Zumba. Zumba is what everyone is doing these days. If you don't know Zumba is an exercise class that you dance in. I have several friends who go to Zumba classes. I also have several friends who teach Zumba classes. All of them have tried to get me to take the class. (which makes me wonder how I got so many friends that can dance so well) Every time I turn them down. I have tried to explain it to them. They just don't seem to get it. Here is the problem. I lost all my moves in the post natal drip.
That's right. I lost them all. When I was young I took seven years of dance classes. I was not at all the best dancer in any of my classes but I could move. At school dances I was great. I may have had glasses as large as my face and big hair, but I could move on a dance floor. I went to all the school dances. I loved them. It was a chance to hang out with my friends and do what I loved doing... dancing.

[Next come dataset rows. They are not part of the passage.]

Simulation summary

Within r2SCAN meta-GGA, monoclinic Nb2Zr2B3 (C2/m) is found to have a mean distance from Zr to its 4 nearest neighbours of 2.404 Å.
| compound | space group | system | method | energy of substitution [eV] |
|---|---|---|---|---|
| rhombohedral KCd4P3 | R-3m | Zn-on-Cd substitution (3-fold site), substitution level 1/16 | HSE06 | -0.2 |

According to r2SCAN, CuAlTeO6 in P42nm has a calculated E_g of 0.93 eV. At the r2SCAN level, Sr3PtAg3 in C2/m shows a calculated E_g of 0.00 eV. At the HSE06 level, Pu₂C₂Cl in C2/c, no. 15 shows a calculated E_g of 0.00 eV. At the GW (G0W0 from r²SCAN) level, CaZrGeO₅ in P-1, no. 2 shows a calculated E_g of 6.44 eV.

Within r2SCAN+D3(BJ)-ATM, thallium substituting for gallium (Tl_Ga) in BaSr2Ga2Al3 (P63/mmc) (1 in 8) is found to have a substitution energy of 0.27 eV. Within r²SCAN, Sc3Zr5N8 (R-3m) is found to have a lattice constant a of 6.436 Å and a lattice constant c of 15.77 Å. Within LDA (VWN), a (001)-oriented surface of rock salt plutonium monoantimonide (15.3 Å film) (remark: doubtful: it includes the strain energy of another functional's geometry) is found to have a surface energy of 0.83 J/m². WPt12Cu3 (P4/mmm) was studied in r²SCAN (remark: doubtful: it includes the strain energy of another functional's geometry), where its energy of formation equals -0.17 eV per atom. A (11-20)-oriented surface of SrMgPd2 (R-3m) (4.5 Å film) was studied in HSE03, where its calculated band gap equals 0.00 eV. Experimentally, CuInCr4S8 (F-43m) has an ordered moment of 2.54 μB (A-site ordered spinel (breathing pyrochlore), for Cr, 2 K, powder neutron diffraction). Within HISS, A-site-ordered spinel CuInCr4S8 is found to have a largest spin moment on one atom of 2.960 μB. Within r2SCAN+SOC, Pd2AsTe (P21/c) is found to have a density of states within about 0.4 eV of the Fermi level of 0.452 states/eV per atom. Neutral antisite lead on the tin sublattice (Pb_Sn) (next to 6 Se) in Pb3Sn2Se4Te (Cm) (30-atom cell) was studied in WC, where its calculated widest gap near the Fermi level equals 0.328 eV and its calculated gap between filled and empty levels equals 0.328 eV.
Simulation summary

DFT (PBEsol) gives a (001) slab of tetragonal LaPd$_4$Sn$_2$ intermetallic (space group P4$_2$/mnm) (film thickness 8.5 Å) an average DOS within approximately ±0.2 eV of the Fermi level of 0.675 states/eV per atom.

I still love to dance. I just don't do it well. In fact my dancing has been reduced to a few token moves. I can “start the mower.” I can “churn the butter.” I can “Q-tip.” I “hula hoop.” There is not a single line dance that I can do. I can't do the mashed potato. I don't even mash potatoes in the kitchen, I buy them frozen. I had kids and I turned into a mommy. I can do many other things, but moving in a fashion that looks remotely like good dancing is not one of them.
Some skills that I now have are: I can talk on the phone, cook dinner, check homework, and let the cat out at the same time. I can do laundry, tell kids to do their chores, and catch up on recordings at the same time. I can cook dinner, read a book, and enjoy an ice tea at the same time. You know this may be the underlying cause as to why I'm really not that good of a cook. I'm always doing other things while I'm cooking. I can play a Sing It game on the Wii, look up an answer on Google, and listen to a story by another child at the same time. I can chase a toddler while talking on the phone and fixing lunch at the same time. So my multitasking skills are up to par.

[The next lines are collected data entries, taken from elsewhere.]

DFT results

* C2H6Cl2SO (P21), at 4 GPa: HSE06+D3(BJ) computed band-gap energy 3.7 eV
* La<sub>3</sub>TaS<sub>7</sub> (Cmcm): N12-SX computed band-gap energy 2.1 eV
* ordered Hf<sub>0.75</sub>Zr<sub>0.25</sub>O<sub>2</sub> (Amm2), biaxially strained by +3% in the (001) plane, cell otherwise fixed: r²SCAN+D3(BJ)-ATM computed band-gap energy 4.5 eV
* As5P, sheet, +1.5% biaxial strain in its plane: DFT-HSE06 (remark: doubtful: the k-points may have missed a band edge, or a crossing of bands) computed band-gap energy 1.0 eV
* Sc2H2FBr3 (P3m1), +4.5% shear strain between [11-20] and [0001]: r²SCAN+D3(BJ) computed band-gap energy 3.2 eV
* Hf<sub>2</sub>ZnAl (Pmmm): HSE12 computed band-gap energy 0.0 eV
* Fe<sub>2</sub>PtPd<sub>2</sub>Ni<sub>2</sub> (C2/m): TM computed band-gap energy 0.0 eV
* In<sub>7</sub>GaSe<sub>4</sub>S<sub>4</sub> (P3m1): B1WC computed band-gap energy 1.3 eV
* Hg<sub>2</sub>Mg<sub>3</sub>S<sub>4</sub>Se (R3m), [11-20]–[0001] shear strain: +3%: DFT-PBEsol computed band-gap energy 0.5 eV
* Rb<sub>2</sub>GeCl<sub>4</sub> (C2/m): DFT-r2SCAN computed band-gap energy 3.0 eV
* MgZn<sub>3</sub>S<sub>2</sub>Te<sub>2</sub> (R3m): DFT-HSE06 computed band-gap energy 1.4 eV
* Ba<sub>2</sub>Ca<sub>2</sub>SbBiSe (I4mm): vdW-DF-cx computed band-gap energy 0.9 eV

First-principles data

We ran PBEsol on AlMnPtTi [F-43m, #216] and found that its Poisson's ratio (Hill average) is 0.279, its longitudinal speed of sound in a polycrystal is 5.945 km/s, its transverse speed of sound in a polycrystal is 3.291 km/s and its elastic Debye temperature is 459.8 K.
When ordered Hf₀.₅Ti₀.₅In₀.₅Al₀.₅ [I4/mmm, #139] is calculated with r2SCAN, the energy of formation is -0.3 eV/atom.
We ran PBEsol on the (10-10) surface of RuIr2Co2 [P-3m1] (9.2 Å film) and found that its net moment is 0.7 μB/atom.
We ran BLYP on ordered HfTa₀.₅Nb₀.₅C₂ [I4/mmm, #139] and found that its density of states within about 0.4 eV of the Fermi level is 0.285 states/eV per atom.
crystal	system	theory	remark	result
hydroxylated α-cristobalite SiO₂(101) with 4.9 single silanols per nm²	reaction O-Mo(NMe2)3* + H2O → O-Mo(NMe2)2(OH)* + HNMe2 (co-reactant's ligand exchange; following O-H* + Mo(NMe2)4 → O-Mo(NMe2)3* + HNMe2; the grafted Mo is bonded to one O of the surface), 1.63 nm² cell	transition-state theory on ωB97M-V//r2SCAN+rVV10 with a CCSD(T) cluster correction	r2SCAN+rVV10 missed its lab check on barriers; a lower path may exist; the products lie above the transition state	base-10 logarithm of the rate constant (s⁻¹) at 300 °C, with the adsorbed state as the initial state 9.9; base-10 logarithm of the rate constant (s⁻¹) at 400 °C, with the adsorbed state as the initial state 10.1
clean ZnO(10-10) surface (wurtzite, B4)	reaction HfCl3* → HfCl2* + Cl* (further dissociation; following HfCl4 → HfCl3* + Cl*; the grafted Hf is bonded to three O of the surface), 1.34 nm² cell	transition-state theory on RPBE//r2SCAN+rVV10	not checked against measurements	log10[k(100 °C)/s⁻¹] 10.5; log10[k(200 °C)/s⁻¹] 10.9; log10[k(300 °C)/s⁻¹] 11.2; log10[k(400 °C)/s⁻¹] 11.4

I do usually dance around my house weekly. When no one is home. But I will be plugged into the iPod, singing loudly, and mopping floors and doing laundry at the same time. In my mind, I dance like a superstar. In reality I dance like Elaine from Seinfeld. It's a side effect from having children. I had kids and my feet got bigger, my rear got bigger, I lost my sense of smell, and my ability to dance. I also became an even bigger klutz than I was before. So when I do dance sometimes I run into the furniture. Also I think stretching may be important. I'm not sure, but I do know I can't move like I used to. So I would prefer to think it's because I don't stretch first and not that I'm so old that I just can't move that way anymore. (which who are we kidding, that is the case.)
So maybe I am too scared to Zumba with people I know. Maybe I am afraid I'll twirl when I'm supposed to turn, and twirl right into someone causing a chain reaction and maybe breaking a body part that would be necessary for getting home. But maybe I just don't think I can do it if I'm not on the phone and checking homework or sweeping at the same time.